Written by:
Thimbleby Estate

Published on:

Game shooting tips from Philip Thompson

With grouse days well under way on the moors around Thimbleby and less than a month to go before the pheasant season opens for the year, we know lots of our regular customers will be preparing for a day of driven game shooting. Our instructors have been busy over the past few weeks teaching people who fancied a fine-tuning of their shooting, and Max has been working hard in the gun room checking gun fit and kitting people out. If you’re new to game shooting and have a day booked or you’re just curious about etiquette, here are some top tips from our very own Shooting Ground Manager and Senior Instructor Philip Thompson. Once the season kicks off Philip will be found offering discreet tuition to clients on shoots across the country, helping them have a successful and enjoyable day.

Double check your kit before you arrive

That means giving your shotgun a good clean, checking you have enough ammunition and ensuring that you know if there are any rules around what you can and can’t shoot with on the day. More and more shoots are moving away from lead shot and so it’s always worth asking before you set off on the day. Check you have ear and eye protection and all the clothing and equipment you need when you’ve loaded the car. I’ve seen a gun turn up with everything last little thing they needed – bar their shotgun! Always carry your shotgun licence with you too.

Safety always comes first

Driven game shooting can be very exciting, and I’ve seen both novice and experienced guns get a rush of blood to the head – and that can lead to unsafe practices in the field. Always remember to have clear sky around a bird to ensure the safety of beaters and other guns. Without exception, break your gun and unload it when the whistle blows and keep it broken whenever you’re not on peg (though it may be closed for storage in a shoot bus – hence making it a habit to unload it when the whistle goes).

Remember the basics to shoot successfully

You’ll have time on the peg to see (or hear) where the beaters are and where birds might come from. Think about your foot positioning and stance so that you can swing the gun, twist and go for high birds and stay balanced and in control. Dry mount your gun a few times so that you’re comfortable when things start to happen – hesitation in driven game shooting is your worst enemy. Remember to keep swinging the gun and to give those high birds plenty of lead.

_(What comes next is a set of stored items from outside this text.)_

Calculations on the (10-1) surface of LaYS3 (space group P21/m) (ending in S (out of LaS) over S, Y, La (out of LaS) and S, from the bulk band edges) with HSE06 yield a valence band maximum below the vacuum level of 6.49 eV.

Calculations on the (100) AuTe2F surface (space group Cm, #8) (outermost layer Te, subsurface Au) with r2SCAN+rVV10 yield a work function Φ of 4.44 eV.

Calculations on a neutral Nb vacancy in Mg4Nb2O9 (space group P-3c1) (Nb-rich) with r2SCAN yield a ΔEf without atomic relaxation of 18.50 eV and a change in total magnetic moment of 1 μB.

With HSE06 on a learned potential's paths, we obtain for vacancy-mediated O self-diffusion in Bi2OS2 (space group P4/nmm, #129) (ion charge: -2, path: the easiest) an activation energy for migration of 0.46 eV.

Calculations on the (101) surface of MoB (space group I41/amd) (ending in Mo over B and Mo) with r2SCAN yield a work function Φ of 3.74 eV.

In the lab, Bi2SnS4 (hexagonal) shows a band gap of 0.54 eV. Calculations on Bi2SnS4 (space group R-3m, #166) with r2SCAN+rVV10 yield a calculated band gap of 0.77 eV.

Calculations on a S-on-Zn antisite defect (S_Zn) in ordered ZnSe0.5S0.5 (space group P3m1, #156) (Wyckoff position 1b at (1/3, 2/3, 0.48)) with r2SCAN with HSE06 band edges (remark: further charges may be stable) yield a number of unpaired spins in charge state 0 of 0.00, a number of unpaired spins in charge state -1 of 1 and a number of unpaired spins in charge state -2 of 0.00.

With r2SCAN with HSE06 band edges, we obtain for Te on S's site in Cu2ZnSiTe3S (space group Cm) (in the growth that favours it most) a formation energy E_f of the defect with charge 0 for a Fermi level at the top of the valence band of -0.09 eV.

Calculations on the (001) La3Cu2Sn2 surface (space group Immm, #71) (outermost layer La, subsurface Sn) with r2SCAN yield a work function Φ of 2.53 eV.

Calculations on Fe at the Zn position (Fe_Zn) in ordered Cd0.2Zn0.8Se (space group I-4m2, #119) (atomic position 4e: 0, 0, 0.39) with r2SCAN with HSE06 band edges yield a zero-phonon line for electron capture in charge state +1 of 1.36 eV, a reorganisation energy λ for electron capture by a centre of charge +1 of 0.22 eV, a mean phonon energy of the q → q − 1 electron-capture transition with q = +1 of 23 meV, a Huang–Rhys factor S (lower bound, electron capture, q = +1) of 9.9, a classical energy barrier to non-radiative electron capture by the defect in charge state +1 of 1.42 eV and a luminescence peak if a centre of charge +1 captures an electron radiatively of 1.13 eV.

Calculations on the (001) surface of clinopyroxene MgGeO3 (space group C2/c) (ending in O over 2 O) with r2SCAN yield an occupied surface-state energy referenced to the valence band top of 0.55 eV and a direction-averaged surface stress (tensile positive) of 1.7 N/m.

Calculations on Be at the In position paired with Cd at the In position (Be_In–Cd_In) in zinc-blende indium monophosphide (space group F-43m, #216) with HSE06 (remark: the host may rearrange around Be_In–Cd_In(0)) yield a transition level ε(0/2-) measured from the VBM of 0.38 eV and a transition level ε(0/2-) measured down from the CBM of 0.97 eV.

With r2SCAN, we obtain for the (112) surface of LaIr2B2C (space group I4/mmm) (ending in B over LaIr2C) an outward relaxation of surface B atoms relative to the slab center of -0.40 Å.

With r2SCAN, we obtain for the (101) D022 hafnium trialuminide surface (outermost layer half a plane of Al, subsurface Al and Hf) a work function Φ of 4.37 eV.

Calculations on the (010) NaNd2OsO6 surface (space group P2_1/c, #14) (outermost layer O, subsurface O, from the bulk band edges) with HSE06 (remark: 4f levels left out) yield an EA of 3.24 eV.

With r2SCAN+rVV10, we obtain for a self-trapped hole in WS2 (space group P-6m2) (remark: no self-trapped carrier was found) a self-trapping energy of 0.00 eV.

With r2SCAN+rVV10 with HSE06 band edges, we obtain for Mg on Ca's site in CaMg2Bi2 (space group P-3m1) (in the growth that favours it most) a formation energy E_f of the defect with charge 0 for a Fermi level at the top of the valence band of 0.10 eV.

With r2SCAN, we obtain for the (001) Y2Ni2Sn surface (space group Immm, #71) (outermost layer Y, subsurface Ni2Sn) a direction-averaged surface stress (tensile positive) of 2.1 N/m.

With r2SCAN, we obtain for Ti(SeO3)2 (space group P2_1/c, #14) a calculated band gap of 2.93 eV.

With HSE06, we obtain for interstitial O in RbMoO3(IO3) (space group Pna21) a transition level ε(2+/+) measured from the VBM of 1.59 eV, a transition level ε(2+/+) measured down from the CBM of 2.17 eV, a transition level ε(+/0) measured from the VBM of 1.79 eV, a transition level ε(+/0) measured down from the CBM of 1.96 eV, a transition level ε(0/2-) measured from the VBM of 2.39 eV and a transition level ε(0/2-) measured down from the CBM of 1.37 eV.

Calculations on a Te-on-Cl antisite defect (Te_Cl) in GaTeCl (space group Pnnm, #58) with HSE06 yield a transition level ε(2+/+) measured from the VBM of 0.07 eV, a transition level ε(2+/+) measured down from the CBM of 2.95 eV, a transition level ε(+/0) measured from the VBM of 1.02 eV, a transition level ε(+/0) measured down from the CBM of 2.01 eV, a transition level ε(0/-) measured from the VBM of 1.72 eV and a transition level ε(0/-) measured down from the CBM of 1.31 eV.

With r2SCAN with HSE06 band edges, we obtain for a missing Sr atom (v_Sr) in Sr4Hf3SnO12 (space group P-1, #2) (Wyckoff position 2i (0.5, 0.03, 0.25), at the chemical potential limit that most favours the defect) (remark: further charges may be stable) a midgap formation energy of 0.09 eV.

Calculations on the (101) surface of Ca2Au (space group Pnma) (ending in CaAu over Ca) with r2SCAN yield a direction-averaged surface stress (tensile positive) of 0.3 N/m.

Calculations on the (100) surface of orthorhombic LaYO3 (space group Pnma) (ending in 2 O over LaO, from the bulk band edges) with HSE06 yield a valence band maximum below the vacuum level of 6.40 eV.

Consider employing an instructor

An instructor and loader will help improve your strike rate by some margin, as you won’t be fumbling for cartridges when birds are flying overhead. They can also help spot birds for you and, in lots of cases, can offer subtle in-field tuition. Confidence is so important in shooting and having some words of support and encouragement can make all the difference.

Focus on one bird at a time

This one is key to success. Clients are often keen to make the most of those two cartridges and fell two birds, but my advice is to focus on a clear, clean shot on one bird. That total focus is more likely to reap rewards, and once you’re certain the first bird is folded and dropping, you can move to another if you have time. If missed, shoot at the same bird and don’t go looking for another. This approach also means you’re far more likely to pick up if that bird is your target quarry, or another type of bird caught up the drive – which leads me onto my next and final point.

Listen to the rules of the shoot

The shoot captain’s briefing is a crucial element of the day as you will learn the dos and don’ts of the shoot you are on. That might include woodcock and pigeon rules, ground game, whether you need to be aware of a white or Reeves pheasant lurking in the mix (which could carry a hefty fine for a local charity) and your peg number before you head for the first drive. You will also learn if there are footpaths or bridle paths on any of the drives and what to do if a member of the public appears at a key moment. Good manners and respect for both the quarry and the environment around you will go a long way!